*To do*
(1) List every person named in the text on crappy songs of 2011, giving each name once.
(2) Using the text on crappy songs of 2011, answer the following questions, marking your answers the same way.
(a) Which three Britney Spears songs are described as "legitimately decent pop songs"?
(b) What is "Who'd Have Known" said to be about?
(c) In what year would the reader have a funny status?
Exercise passage START
Crappy Songs of 2011

In order to find the really good stuff of 2011, you have to wade through some terrible music. Awful music. Songs that make you question how you relate to others. Also some songs that are just gross.

“Hold It Against Me” – Britney Spears

“If I said I want your body now / Would you hold it against me?” <– ACTUAL LYRICS
I’ll stand by some Britney Spears songs. I think stuff like “Piece of Me,” “Circus,” even “I Wanna Go” are legitimately decent pop songs. But this thing, man, what? The whole song is just repeating bad pick-up lines. It’s like an even worse Jamie Foxx song, and it was released as the first album single! I know the woman will make money without really trying, but at least look like you’re trying.

“5 O’Clock” – T-Pain feat. Wiz Khalifa and Lily Allen

Who’d Have Known” is a very nice song about the beginning of a very nice relationship. “5 O’Clock” is ostensibly about creepy rapper T-Pain creepily sneaking into bed with a groupie and having creepy sex with her while she’s sleeping. This song has no reason for existing, other than to serve as a punchline when T-Pain is arrested in the next five years for something involving solicitation. Start writing now so you’ll have a funny status in 2017.
Exercise passage END
Data under study START
Computed values

Calculations on TiCoRbS₃ (space group P2₁/m, No. 11) with DFT (r2SCAN) yield an electrons per atom (filled shells, S 3p) of 4.8 and a band centre from the valence band top (filled shells, S 3p) of -3.62 eV.
Calculations on Ga₃SrBa (space group Cmcm, No. 63) with DFT (r2SCAN) yield a volume of 29.8 Å³ per atom.
With r²SCAN+rVV10, we obtain for C₁₇H₁₀BrNO₄ (space group P2₁, No. 4) an electrons per atom (filled shells, N 2p) of 1.8, a band centre from the valence band top (filled shells, N 2p) of -7.93 eV, an electrons per atom (filled shells, Br 4p) of 5.0 and a band centre from the valence band top (filled shells, Br 4p) of -2.05 eV.
Calculations on AlPd₄MgSc₂ (space group R3̄m, No. 166) with DFT (r2SCAN) yield a reflectance (450 nm) of 33 %, a reflectance (550 nm) of 41 %, a reflectance (633 nm) of 48 % and a reflectance (650 nm) of 54 %.
With DFT (r2SCAN), we obtain for Zn₆HfMg₂ (space group Immm, No. 71) a mean Bader basin volume (Mg) of 6.3 Å³, a mean Bader basin volume (Hf) of 16.2 Å³ and a mean Bader basin volume (Zn) of 19.8 Å³.
With DFT (r2SCAN), we obtain for CaPd2Zn10 (space group Fmmm) a width of hyperbolic range of 0.00 eV and a mean interband ε2 from 800 to 2500 nm of 58.
Calculations on δ-Tm₂S₃ (space group P2₁/m, No. 11) with DFT (r2SCAN) yield an electron mass (along b) of 0.31 m_e, an electron mass (at 4° from the normal to the bc plane) of 0.78 m_e and an electron mass (at 4° from c) of 2.3 m_e.
Calculations on AlGaAu₆ (space group I4/mmm, No. 139) with DFT (r2SCAN) yield a mean Bader charge (Au) of -0.42 e, a mean Bader charge (Ga) of 0.73 e and a mean Bader charge (Al) of 1.80 e.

Computed values

| Crystal | Symmetry | Method | Average volume per atom [Å³/atom] |
|---|---|---|---|
| CdSnAsSb | R3m | PBEsol | 31 |
| TaWC2 | P-6m2 | r²SCAN | 11 |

First-principles data

formula  symmetry  method  remark  result  measured
trigonal Ag1 Al1 Cu1  No. 156  r²SCAN  -  volume 14.8 Å³/atom  -
hexagonal WP (tungsten phosphide)  No. 194  GGA-PBE  -  volume 14.6 Å³/atom  WP (Pnma): volume 14.39 Å³/atom (diffraction)
K2HF  P4/mmm  PBEsol+D3  -  mean electron mass 0.70 m_e  -
GaP (gallium phosphide)  -  GGA-PBEsol  -  mean electron mass 0.31 m_e  electron mass 0.35 m_e (zincblende)
face-centered cubic titanium  -  GGA-PBE  doubtful: it includes the strain energy of another functional's geometry  energy relative to the hcp structure 57.62 meV/atom  -
cubic Mo3 Ni1  No. 221  GGA-PBEsol  -  elastic constant C44 148.8 GPa; Drude plasma energy (mean over directions) 7.636 eV; resistivity times mean free path, ρλ (mean over directions) 5.902 10⁻¹⁶ Ω m²; Poisson's ratio (Hill average) 0.351; longitudinal speed of sound in a polycrystal 6.080 km/s; transverse speed of sound in a polycrystal 2.910 km/s  -
rhombohedral Ga2 Li3  No. 166  GGA-PBEsol  -  phonon-limited resistivity at 300 K 11.6 μΩ cm  -
B2 CdAg  -  GGA-PBE  -  volume 19.4 Å³/atom  volume 18.46 Å³/atom (diffraction)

* tetragonal Ti$_{5}$AlPb$_{2}$ (I4/mcm): DFT (r2SCAN) E$_{form}$ -0.24 eV/atom
* monoclinic Nd$_{4}$N$_{2}$S$_{3}$ (C2/m): DFT (r2SCAN) E$_{form}$ -2.12 eV/atom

compound  space group  case  functional  lattice constant a [Å]  lattice constant b [Å]  lattice constant c [Å]  mean distance from the doped site to its 4 nearest neighbours [Å]  change in volume per atom [%]
IrO5SrZn  C2/c, No. 15  Cu-on-Zn substitution (Cu_Zn), 1-in-4 replacement  r2SCAN meta-GGA  6.517  9.400  7.256  1.908  -1.452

Calculations on Au4LaBa (space group I-4m2) with HSE06 yield an electronic density of states near the Fermi level (within about 0.2 eV) of 0.450 states/eV per atom.
Calculations on a (001)-oriented film of Au2Ba3Ge4 (thickness ≈ 9 Å, indices referred to the ordered cell) with r²SCAN yield an electronic density of states near the Fermi level (within about 0.2 eV) of 0.639 states/eV per atom.
Calculations on the Ru2Mg2P (100) surface (space group P4/mbm) (d_slab = 6.0 Å) with HSE06 (remark: doubtful) yield an electronic density of states near the Fermi level (within about 0.2 eV) of 0.237 states/eV per atom.
Calculations on the (100) surface of TiCo2NiSi2 (space group Pmn21) (7.2 Å film) with r²SCAN yield an electronic density of states near the Fermi level (within about 0.2 eV) of 0.655 states/eV per atom.
With PBEsol, we obtain for the In2Ni9La (100) surface (space group P4/mbm) (d_slab = 4.1 Å) an electronic density of states near the Fermi level (within about 0.2 eV) of 1.192 states/eV per atom, a spin polarization near E_F of -43.46 % and a highest spin moment of any atom of 0.439 Bohr magnetons.
Calculations on the (100) surface of ScNi2Ge2 (space group I4/mmm) (7.7 Å film) with BEEF-vdW yield an electronic density of states near the Fermi level (within about 0.2 eV) of 0.791 states/eV per atom.
With HSEsol, we obtain for the ZnPt2Rh (100) surface (space group I4/mmm) (d_slab = 3.8 Å) an electronic density of states near the Fermi level (within about 0.2 eV) of 0.431 states/eV per atom, a spin polarization near E_F of -30.91 % and a highest spin moment of any atom of 0.811 Bohr magnetons.
Calculations on the Pd4As (101) surface (space group P-421c) (d_slab = 7.6 Å) with TM yield an electronic density of states near the Fermi level (within about 0.2 eV) of 0.614 states/eV per atom.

half-Heusler NiHfSi, at 8 GPa
functional: DFT (r2SCAN)
volume: 15.1 Å³ per atom

tetragonal AgPdRb2F6 (space group I4/mmm)
functional: DFT (PBEsol)
volume: 16.2 Å³ per atom

quartz (SiO2) (space group P3221)
functional: revPBE
volume: 13.4 Å³ per atom
expt.: volume 12.56 Å³/atom (diffraction)

MgO (space group Fm-3m), +2.4% biaxial strain in the (001) plane
functional: DFT (PBEsol)
volume: 9.6 Å³ per atom
expt.: unstrained MgO (Fm-3m): volume 9.34 Å³/atom (296 K, diffraction)

monoclinic Mo3HfN4 (space group P2/m), (001) in-plane biaxial strain of -2%
functional: DFT (PBE)
volume: 10.2 Å³ per atom

cubic LaB6 (space group Pm-3m)
functional: optB88-vdW
volume: 10.3 Å³ per atom
expt.: volume 10.26 Å³/atom (diffraction)

rhombohedral AlGa4InAs6 (space group R3)
functional: PET-OMat-S+D3(BJ) (machine-learned potential)
volume: 23.8 Å³ per atom

In3As2Sb (space group Cm), Cm order with 50% unlike pairs
functional: MACE-MPA-0 (machine-learned potential)
volume: 31.8 Å³ per atom

orthorhombic Ga6P5As (space group C222)
functional: DFT (PBEsol)
volume: 20.5 Å³ per atom

tetragonal TaCrC2 (space group P4/mmm)
functional: DFT (PBE)
volume: 10.3 Å³ per atom

TaMo3 (space group R-3m)
functional: DFT (PBE)
volume: 16.4 Å³ per atom

monoclinic AlGa4TaTi4 (space group C2/m), -1% uniaxial deformation along [001]
functional: DFT (PBE)
volume: 16.0 Å³ per atom

trigonal GaCI (space group P-3m1)
functional: DFT (LDA)
volume: 18.9 Å³ per atom

monoclinic VW3Se2Te6 (space group Pm)
functional: rev-vdW-DF2
volume: 25.1 Å³ per atom

Pt2Al3 (space group P-3m1), at 5 GPa
functional: MACE-MPA-0 (machine-learned potential)
volume: 15.7 Å³ per atom

wurtzite CdTe
functional: PBE+D4
volume: 34.6 Å³ per atom
expt.: CdTe (F-43m): volume 34.01 Å³/atom (diffraction)

tetragonal YLaN2 (space group P4/mmm)
functional: DFT (r2SCAN)
volume: 16.7 Å³ per atom

tetragonal Ga2PAs (space group P-4m2)
functional: GFN1-xTB (tight binding)
volume: 23.2 Å³ per atom

orthorhombic TaSbO5 (space group Pmmm)
functional: MACE-MPA-0 (machine-learned potential)
volume: 14.3 Å³ per atom

O3-CrNaO2
functional: DFT (LDA)
volume: 9.7 Å³ per atom

trigonal IrTe2 (space group P-3m1), (11-20) in-plane biaxial strain of -1.5%
functional: rev-vdW-DF2
volume: 25.2 Å³ per atom
expt.: unstrained IrTe2 (C2): volume 23.77 Å³/atom (100 K, diffraction)

HgZnSTe (space group R3m)
functional: DFT (LDA)
volume: 25.3 Å³ per atom

Na3Cr3GeO8 (space group P2/m), -2% uniaxial strain along [010]
functional: PET-OMat-S (machine-learned potential)
volume: 11.2 Å³ per atom

t-HfO2, (001) in-plane biaxial strain of +1.5%
functional: PET-OMAD-S (machine-learned potential)
volume: 11.1 Å³ per atom
expt.: unstrained HfO2 (P21/c): volume 11.53 Å³/atom (diffraction)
Data under study END
*Expected outputs*
(1) The people named are Britney Spears, Jamie Foxx, T-Pain, Wiz Khalifa, and Lily Allen.

(2)
(a) The three songs are "Piece of Me," "Circus," and "I Wanna Go."
(b) It is said to be about the beginning of a very nice relationship.
(c) The reader would have a funny status in 2017.